Wednesday, October 7, 2009

I Was Actually For A Carbon Cap, Before I Was Against It...

Let's play a game of guess who's responsible for each of the following quotes.

Nov. 2005:

In opening remarks to a clean-energy conference in [redacted], [Clean Energy-Loving Politician] said the first-of-its-kind agreement, under which [redacted] and eight other states could be required to cut power plant emissions by 2020, will not hurt the economy, as some have charged. He argued that it would spur businesses to develop clean- and renewable-energy technology to market worldwide.

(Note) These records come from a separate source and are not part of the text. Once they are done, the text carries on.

compound & functional & shortest Mo-Mo distance [Å] \\
\hline
the Σ39 (752)[-111] symmetric tilt grain boundary in bcc Mo & DFT-r2SCAN & 2.42 \\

DFT results

| formula | space group | case | experiment | functional | remark | result |
|---|---|---|---|---|---|---|
| hexagonal delafossite YCuO2 | - | pressure: 2.5 GPa | YCuO2 (phase not stated) at ambient pressure: optical gap = 3.5 eV | hybrid DFT (HSE06) | - | calculated electronic band gap 4.2 eV |
| Lu2S3 | R-3, #148 | - | Lu2S3 (R-3c): highest zone-centre phonon = 312 cm⁻¹ (doped, highest Raman peak) | DFT (r2SCAN) | without LO-TO splitting | highest-frequency Γ mode without LO–TO splitting 347 cm^-1 |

Computed values

Compound  Space group  System  Method  Remark  Net moment [μB/atom]
Mg₆MnGa₂  P6̄2m, #189  (101̄0) surface plane, film thickness 13.9 Å  vdW-DF-cx  not the ground state  0.38
CrMnSe₄  P2/m, #10  2D slab, 1-layer slab  rVV10  -  0.86
double perovskite La₂FeCoO₆  R3̄, #148  (112̄0) surface plane, film thickness 10.9 Å  HSE12  -  0.60
RuFeIr₄  Pmmm, #47  -  HSE06 hybrid DFT  -  0.46
Co₂Pt  -  slab model of the (001) surface, ca. 11 Å thick, outermost cobalt exchanged for nickel  HSE06 hybrid DFT  -  1.31
PrScPt₂Ge₂  C2/m, #12  -  SOGGA11  -  0.33
VSiO₃  C2/c, #15  (0 0 1) surface plane, film thickness 5.0 Å  DFT (PBEsol)  not the ground state  0.40
FrRuF6  R-3m  -  r2SCAN meta-GGA  -  0.38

With r2SCAN+rVV10 with HSE06 band edges, we obtain for a sulfur-on-tungsten antisite in hexagonal WMoS4 [P-6m2, no. 187] (in the growth that favours it most) a defect formation enthalpy with the Fermi energy at midgap of 3.42 eV.

Calculations on a lithium-on-cadmium substitution in tetragonal Cd3BeS4 [I-42m, no. 121] (site 2a at 0 0 0, in the growth that favours it most) with r2SCAN with HSE06 band edges yield a defect formation enthalpy with the Fermi energy at midgap of 0.15 eV.

With r2SCAN+rVV10 with HSE06 band edges, we obtain for a sulfur vacancy defect in rhombohedral Bi4Te3S3 [R3m, no. 160] (site 3a at 0 0 0.69, in the growth that favours it most) (remark: further charges may be stable) a defect formation enthalpy with the Fermi energy at midgap of 0.45 eV.

With r2SCAN with HSE06 band edges, we obtain for Si on Sb's site in Ca2ScSbO6 [P21/c] (in the growth that favours it most) (remark: further charges may be stable) a defect formation enthalpy with the Fermi energy at midgap of 1.49 eV.

With r2SCAN+rVV10 with HSE06 band edges, we obtain for a nitrogen-on-selenium substitution in orthorhombic RbAgSe4 [P212121, no. 19] (site 4a at 0.14 0.36 0.82, in the growth that favours it most) a defect formation enthalpy with the Fermi energy at midgap of 3.27 eV.

Calculations on a nitrogen-on-sulfur substitution in monoclinic KSnPS4 [P21/c, no. 14] (site 4e at 0.13 0.08 0.93, in the growth that favours it most) with r2SCAN with HSE06 band edges yield a defect formation enthalpy with the Fermi energy at midgap of 1.50 eV.

Calculations on a nitrogen-on-tin substitution in orthorhombic Ba2Sn [Pnma, no. 62] (in the growth that favours it most) with r2SCAN with HSE06 band edges yield a defect formation enthalpy with the Fermi energy at midgap of 1.06 eV.

Calculations on interstitial H in LaSbS2Br2 [P21/c] (in the growth that favours it most) with r2SCAN+rVV10 with HSE06 band edges yield a defect formation enthalpy with the Fermi energy at midgap of 1.27 eV.

With r2SCAN with HSE06 band edges, we obtain for a phosphorus vacancy defect in monoclinic Na2Ge3P3 [C2/m, no. 12] (site 4i at 0.25 0 0.8, in the growth that favours it most) a defect formation enthalpy with the Fermi energy at midgap of 1.50 eV.

Calculations on an indium-on-zinc substitution in hexagonal La3ZnAlS7 [P63, no. 173] (in the growth that favours it most) with r2SCAN with HSE06 band edges (remark: further charges may be stable) yield a defect formation enthalpy with the Fermi energy at midgap of 0.54 eV.

With r2SCAN with HSE06 band edges, we obtain for Co on Ga's site in chalcopyrite AgGaS2 [I-42d] (in the growth that favours it most) a defect formation enthalpy with the Fermi energy at midgap of 0.43 eV.

With r2SCAN with HSE06 band edges, we obtain for a fluorine-on-oxygen substitution in rhombohedral Bi6SeO12 [R-3, no. 148] (site 18f at 0.04 0.16 0.89, in equilibrium with the phases into which the crystal would decompose) (remark: further charges may be stable) a defect formation enthalpy with the Fermi energy at midgap of -0.19 eV.

Calculations on interstitial Bi in Bi6HfO8(PO4)2 [C2] (in the growth that favours it most) with r2SCAN with HSE06 band edges yield a defect formation enthalpy with the Fermi energy at midgap of 2.48 eV.

Calculations on a zinc vacancy defect in orthorhombic MgZnO2 [Pmc21, no. 26] (in the growth that favours it most) with r2SCAN with HSE06 band edges (remark: further charges may be stable) yield a defect formation enthalpy with the Fermi energy at midgap of 3.88 eV.

With r2SCAN+rVV10 with HSE06 band edges, we obtain for a magnesium-on-yttrium substitution in rhombohedral RbYS2 [R-3m, no. 166] (in the growth that favours it most) a defect formation enthalpy with the Fermi energy at midgap of 0.42 eV.

With r2SCAN with HSE06 band edges, we obtain for interstitial O in Sr6ZrO8 [Fm-3m] (in the growth that favours it most) a defect formation enthalpy with the Fermi energy at midgap of 1.31 eV.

DFT results

CdZn3S3Te (space group P3m1) (+0.75% uniaxial strain along [1-100]) was studied in HSE06, where its cell length a equals 4.064 angstrom, its unit-cell edge length c equals 13.26 angstrom, its volumetric mass density equals 4.684 g/cm³, its mean nearest-neighbour distance equals 2.417 angstrom, its minimum first-shell coordination distance d_min of S equals 2.332 angstrom and its distance from sulfur to the furthest atom in its first coordination sphere equals 2.548 angstrom. Ca2PtP (space group Amm2) was studied in PET-OMat-S (machine-learned potential), where its arithmetic mean of the Voigt and Reuss shear moduli equals 26.12 GPa, its Young's modulus (Voigt–Reuss–Hill average) equals 68.16 GPa, its VRH Poisson's ratio equals 0.305, its aggregate compressional wave velocity VP equals 4.129 km s⁻¹, its transverse sound velocity vt of the polycrystalline aggregate equals 2.188 km s⁻¹ and its Debye temperature derived from elastic moduli equals 254.9 K. HfTaNb2C4 (space group Cmmm, No. 65) was studied in r²SCAN+SOC, where its ΔHf equals -0.83 eV atom⁻¹. RuCu (space group Amm2, No. 38) was studied in PBEsol+DMFT, where its computed energy band gap equals 0.00 eV. ordered ZnGa0.5Al1.5O4 (space group R-3m, No. 166) was studied in r2SCAN, where its computed smallest valence-to-conduction band gap at the same k-point equals 4.337 eV. VRuPt2 (space group P4/mmm, No. 123) was studied in r2SCAN (remark: doubtful), where its lowest zone-centre optic mode frequency (negative when imaginary) equals 103.1 cm⁻¹. Within SevenNet-0 (machine-learned potential), MgGa2 (space group R-3m) is found to have a compression modulus of 45 GPa. When SnSe2 (P-3m1) is measured, the formation enthalpy is -124.7 kJ/mol (298 K). CdI2-type tin diselenide was studied in LDA, where its ΔHf equals -0.32 eV atom⁻¹. Within r2SCAN, CaIn2Sn2 (space group P-3m1) is found to have a ρab (phonon-limited, 300 K) of 46.36 micro-ohm cm, a ρph(300 K) along c of 111.0 micro-ohm cm, a λep of 0.379 and an electronic mean free path at room temperature of 8.443 nm. ordered Mg0.875Cd0.125O (space group R-3m, No. 166) was studied in r2SCAN, where its ΔHf equals -2.79 eV atom⁻¹. Within r2SCAN, VPd3Cu2 (space group P4/mmm) is found to have a volume per atom of 13.5 Å³ per atom. Within r2SCAN, Sc2HfN3 (space group P-3m1, No. 164) is found to have a lowest zone-centre optic mode frequency (negative when imaginary) of 139.3 cm⁻¹.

Within PET-OMat-S (machine-learned potential), Ga3 P2 Sb1 (I-4m2, #119) is found to have a volume of 23.7 Å³ per atom.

''This is a great thing for [redacted]," [Clean Energy-Loving Politician] said, his strongest endorsement of the pact to date. ''We can effectively create incentives to help stimulate a sector of the economy and at the same time not kill jobs."

Oct. 2009:

"A cap and trade program... will have a devastating impact on hard-working American families and on our economy as a whole. This cap and trade bill represents an enormous, hidden tax on the American people and American businesses, and it must be defeated."

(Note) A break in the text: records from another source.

RPBE//rev-vdW-DF2 gives NO on CsCl-type RuSi(110) terminated by both Ru and Si (remark: the same calculation in rev-vdW-DF2 missed its lab check) an adsorption energy (negative if bound) of -1.58 eV and a formation energy (against NH3(g), H2O(g) and H2(g)) of 2.51 eV.
RPBE//rev-vdW-DF2 gives AlI* on Al/Sc-terminated Al3Sc(111) (remark: the same calculation in rev-vdW-DF2 missed its lab check) an adsorption energy (negative if bound) of -1.86 eV and a formation energy (against Al(s), HI(g) and H2(g)) of -1.46 eV.
rev-vdW-DF2 predicts that Cl adatom on the Mo(321) surface with an initial B areal density of 23.4 nm⁻² (1.11 nm² surface supercell) (remark: this method missed its lab check on clean surfaces; the surface itself rearranges; the layer rearranges into a lower form than its reference) has an adsorption energy (negative if bound) of -3.06 eV and a change in adsorption energy from the clean surface (positive if weaker) of 1.64 eV.
r2SCAN+rVV10 predicts that 1,5-cyclooctadiene adsorbed on hydroxylated α-Al2O3(0001), with 15.3 bridging OH per nm² (coverage 0.73 per nm², intact) (remark: not checked against measurements) has an adsorption energy (negative if bound) of -0.76 eV.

Ti₂PtAuBN (P-3m1) by r2SCAN → net moment 0.00 μB/atom
CsLa2AgTe4 (P21/c) by r2SCAN+rVV10 → net moment 0.00 μB/atom
ScZr₃C₃N (P4/mmm) by r2SCAN → net moment 0.00 μB/atom
Y₅Ru₃ (P4/mmm) by r2SCAN → net moment 0.00 μB/atom
Cs₂Ag₂TiTe₄ (P4₂/mcm) by r2SCAN+rVV10 → net moment 0.00 μB/atom
W₅Ge₃ (I-4m2) by r2SCAN → net moment 0.00 μB/atom
BaSiF₆ (R-3m) by r2SCAN → net moment 0.00 μB/atom
Ca16AuTi15O46(O2) (P1) by r2SCANh (remark: the magnetic order is undecided) → net moment 0.01 μB/atom
Li₆TaSb₁₇O₄₈ (C2) by HSE06 → net moment 0.00 μB/atom
LuIn₃O₆ (R-3) by r2SCAN → net moment 0.00 μB/atom
ordered Sr₀.₅Ca₀.₅O₂ (P2₁/c) by HSEsol → net moment 0.00 μB/atom
Y₂PtSb₂ (R3m) by r2SCAN → net moment 0.00 μB/atom
WP₈O₁₂ (R-3m) by r2SCAN → net moment 0.00 μB/atom
Zn₈Te₂Se₅S (P3m1) by r2SCAN → net moment 0.00 μB/atom
NiAl₃V₄O₁₆ (P1) by r2SCAN+U (remark: the magnetic order is undecided) → net moment 0.01 μB/atom
ScTa₂C₃ (Immm) by r2SCAN → net moment 0.00 μB/atom
rhombohedral BiFeO₃ by r2SCAN+U → net moment 0.00 μB/atom; vs experiment: BiFeO3 (perovskite): saturation moment per atom = 0.01 μB (in a saturating field, 5 K, weak ferromagnetism of canted antiferromagnet, epitaxial film, SQUID magnetometry)
ZrNbSe (P4/nmm) by r2SCAN+rVV10 → net moment 0.00 μB/atom
Zr₃₂N₄₃ (P-1) by r2SCAN (remark: the magnetic order is undecided) → net moment 0.01 μB/atom
ThHf₂N₃ (P-3m1) by r2SCAN → net moment 0.00 μB/atom
Co5As (P4/mmm) by r2SCAN → net moment 1.37 μB/atom
Zr₃NS₄ (R-3m) by r2SCAN → net moment 0.00 μB/atom
GdNbO₄ (C2/c) by r2SCAN → net moment 0.00 μB/atom
Ta₈W₇As₄ (I4/mmm) by r2SCAN → net moment 0.00 μB/atom
LaTaON₂ (Pna2₁) by r2SCAN → net moment 0.00 μB/atom
full-Heusler Co₂HfSi by r2SCAN → net moment 0.50 μB/atom
LaCuOS (P4/nmm) by r2SCAN → net moment 0.00 μB/atom
K₂Na₄(O₂)₃ (Pbca) by r2SCAN+rVV10 → net moment 0.00 μB/atom
ZrMoO₄ (I4₁/amd) by r2SCAN+U → net moment 0.33 μB/atom
ZnBe₄Se₅ (I-4) by r2SCAN → net moment 0.00 μB/atom
LaRh₂Al₃ (P6/mmm) by r2SCAN (remark: the magnetic order is undecided) → net moment 0.09 μB/atom
Mo₂Co₃Si (P6₃/mmc) by r2SCAN (remark: the magnetic order is undecided) → net moment 0.11 μB/atom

Within vdW-DF3-opt2, the (110) surface plane of N1 O1 Zr4 (I41md) (t_film = 5.4 Å) is found to have a work function φ of 3.71 eV.

Al1 Nb3 Pt1 W3 (R3) was studied in BEEF-vdW, where its calculated bandgap energy equals 0.00 eV.

The (11-20) surface plane of Au1 Rb1 Te1 (P63/mmc) (t_film = 9.4 Å) was studied in rSCAN, where its electron affinity χ equals 2.38 eV.

The (010) surface plane of Mo1 Ni1 Ru1 (P21/m) (t_film = 4.2 Å) was studied in r2SCAN+rVV10 (remark: doubtful: it includes the strain energy of another functional's geometry), where its surface formation energy equals 2.85 J/m².

W_V⁰ (5-fold site) in S5 Te3 V2 W2 (Pm) (calculated in a cell of 24 atoms) was studied in rVV10, where its electronic density of states near the Fermi level (within about 0.4 eV) equals 0.485 states/eV per atom.

V_Pt⁰ (next to 8 Al and 2 Ir) in Al8 Cu1 Ir1 Pt2 (C222) (calculated in a cell of 36 atoms) was studied in HSE06, where its electronic density of states near the Fermi level (within about 0.4 eV) equals 0.335 states/eV per atom.

Within r2SCAN, V_Ca⁰ in Br1 Ca2 H3 (P-3m1) (54-atom supercell, elemental reference states) (remark: doubtful: the cell, or its vacuum, may be too small for this result) is found to have an E_f of 3.59 eV.

Within r2SCAN+SOC, the (101) surface plane of Hf1 Si3 Ta4 (I4/mcm) (t_film = 11.3 Å) is found to have a work function φ of 4.10 eV.

The (101) surface plane of Ga4 Sc1 Ti2 (I4/mmm) (t_film = 16.6 Å) was studied in BEEF-vdW, where its calculated bandgap energy equals 0.00 eV.

Within SevenNet-l3i5 (machine-learned potential), the (010) surface plane of Fe1 Sc4 Te1 (C2/c) (t_film = 12.1 Å) is found to have a surface formation energy of 0.47 J/m².

Within BEEF-vdW, the (100) surface of W2Mo8Cr (C2/m) (15.3 Å film) is found to have a calculated bandgap energy of 0.00 eV.

Within LDA, a 2D sheet of Ge1 Te1 (R-3m) (2 monolayers) is found to have an electron affinity χ of 4.29 eV. As measured, Ge1 Te1 (R3m) has an electron affinity of 4.2 eV (2e+20 carriers per cm³, from Al-Al2O3-Ge1 Te1 junction, tunnelling).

formula	system	functional	remark	ionization potential [eV]
LiInI4O12	Ge substituting for I (site 2 of 2) in a sheet, 1 in 8	hybrid DFT (HSE06)	doubtful	7.89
Compound, Method, Remark, Reaction energy for separately adsorbed reactants and products [eV]
the reaction RuO3(OH)* → RuO4* + H* on Ru(10-15), rev-vdW-DF2, this method puts whole depositions too far uphill, -0.13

1. hexagonal La₂O₃ (#164), substitutional C on the O site (C_{O}), site 1a, local environment La: 6, O: 6, mean bond length at the site 2.94 Å: HSE nearest-neighbour C–O distance, charge state +1 1.43 Å, carbon displacement from the lattice site in the +1 charge state 0.18 Å, nearest-neighbour C–La distance, charge state -1 2.73 Å, carbon displacement from the lattice site in the -1 charge state 0.00 Å, nearest-neighbour C–La distance, charge state -2 2.67 Å, carbon displacement from the lattice site in the -2 charge state 0.00 Å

If you guessed former Massachusetts Gov. and presidential candidate Mitt Romney, high five!

Back when he was Governor of Massachusetts, Romney supported a cap-and-trade system in which his state and others would place a mandatory limit on carbon emissions. Said the Boston Globe at the time:

Governor Mitt Romney signaled his support yesterday for a regional agreement among Northeastern states to reduce greenhouse gas emissions, despite opposition from power companies and other business interests that have been lobbying the administration against the plan.

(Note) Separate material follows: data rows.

Calculated properties

Compound & Symmetry & Theory & Remark & E$_{form}$ [eV atom⁻¹] \\
\hline
chalcopyrite MgSiN$_{2}$ & I$\bar{4}$2d & PET-OMat-S+D3(BJ) (machine-learned potential) & - & -1.3 \\
orthorhombic CaEuPdPtGe$_{6}$ & Amm2 & DFT (r2SCAN) & - & -0.6 \\
AuSbSe2 & R-3m & DFT (LDA) & doubtful: it includes the strain energy of another functional's geometry & -0.1 \\
GeSi4C5 & I-4 & WC & doubtful: it includes the strain energy of another functional's geometry & -0.1 \\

Calculated properties

famatinite InGa3As4, at a pressure of 1.5 GPa
functional: HSE06
calculated band gap: 1.10 eV
experiment: In0.25Ga0.75As (alloy, F-43m): band gap 1.18 eV (film, strained on GaAs, optical measurement)

MnTe (space group F-43m, #216), at the lattice parameters of MgTe
functional: HSE06
calculated band gap: 1.76 eV
experiment: MnTe (zincblende, F-43m): band gap 3.2 eV (film)

Bi2Ti4O11 (space group C2/m, #12), +1% uniaxial deformation along [010], cell otherwise fixed
functional: rVV10
calculated band gap: 2.13 eV
experiment: unstrained Bi2Ti4O11 (monoclinic, C2/c): optical gap 3.24 eV (powder, UV-Vis diffuse reflectance)

BiSBr (space group P21/m), +1.6% biaxial strain in the (100) plane, other dimensions held
functional: HSE06+D3
calculated band gap: 2.21 eV
experiment: unstrained BiSBr (SbSI type, Pnma): band gap 1.88 eV

BaZrS3 (space group Pm-3m)
functional: r2SCAN
calculated band gap: 0.80 eV
experiment: BaZrS3 (Pnma): band gap 1.88 eV (powder, diffuse reflectance)

Cs2NaInBr5Cl (space group I4mm, #107)
functional: M06-HF
calculated band gap: 8.72 eV

RbLi2InBr5Cl (space group P1, #1), at a pressure of 1 GPa
functional: DD-r²SCANH
calculated band gap: 5.95 eV

Rh3AgGa2 (space group P4/mmm, #123)
functional: HSE06
calculated band gap: 0.00 eV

DFT results

Within AM05, molybdenum boride (Mo3B2) in P4/mbm, no. 127 is found to have a cell volume per atom of 11.1 Å3/atom.
Within MS0, tantalum silicide (TaSi2) in Cmcm, no. 63 is found to have a cell volume per atom of 14.8 Å3/atom. Measurements on TaSi2 (P6422) find a volume of 14.47 Å³/atom (diffraction).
First-principles data

## In4Se3S (space group Pmm2)
r2SCAN+D3(BJ) results
length of lattice vector a: 3.985 Å
b: 16.77 Å
c-axis length: 6.900 Å

## Nb3SnS6 (space group P6322), neutral native Nb interstitial (Nb_i), 40-atom supercell, referenced to the pure elements
DFT (PBEsol) results
defect formation enthalpy ΔH_f: 0.7 eV

## Al3P2As (space group Pm), neutral P-on-Al antisite (site 3 of 6), 48-atom cell, from the pure elements
MACE-MPA-0 (machine-learned potential) results
defect formation enthalpy ΔH_f: 2.7 eV

## Mn5NiS8 (space group I-4m2), Fe substituting for Mn (4-fold site), 1 in 10
HISS results
total magnetization of the cell: 19 Bohr magnetons
largest atomic spin magnetic moment: 4.058 Bohr magnetons

## Fe2CoPtB2 (110) surface (space group Fmm2), thickness t = 7.4 Å
HISS results
remark: doubtful: the run may have ended in a false, metastable or unconverged electronic or spin state
magnetic moment: 1.2 Bohr magnetons per atom

## Rb2PtH6 (space group Fm-3m), Rb-site Sr (Sr_Rb), 1 out of 16
DFT (PBEsol) results
ΔE_sub: 0.1 eV

## AgIn4 (space group I4/mmm), (110) surface, 4.6 Å film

In opening remarks to a clean-energy conference in Boston, Romney said the first-of-its-kind agreement, under which Massachusetts and eight other states could be required to cut power plant emissions by 2020, will not hurt the economy, as some have charged. He argued that it would spur businesses to develop clean- and renewable-energy technology to market worldwide.
That's a pretty strong stand in favor of cap-and-trade, coming from the same Mitt Romney who just this week sent an email to supporters of his political action committee seeking to raise money off his opposition to the cap-and-trade proposal currently making its way through Congress.

Apparently when you're Mitt Romney, your hair may be solid, but your positions on key issues shift with the wind.

1 comment:

aork said...

Explain yourself, Romney. Exactly what kind of agreement would you be in favor of that would not introduce new taxes and still be deficit neutral? I'd love to see it!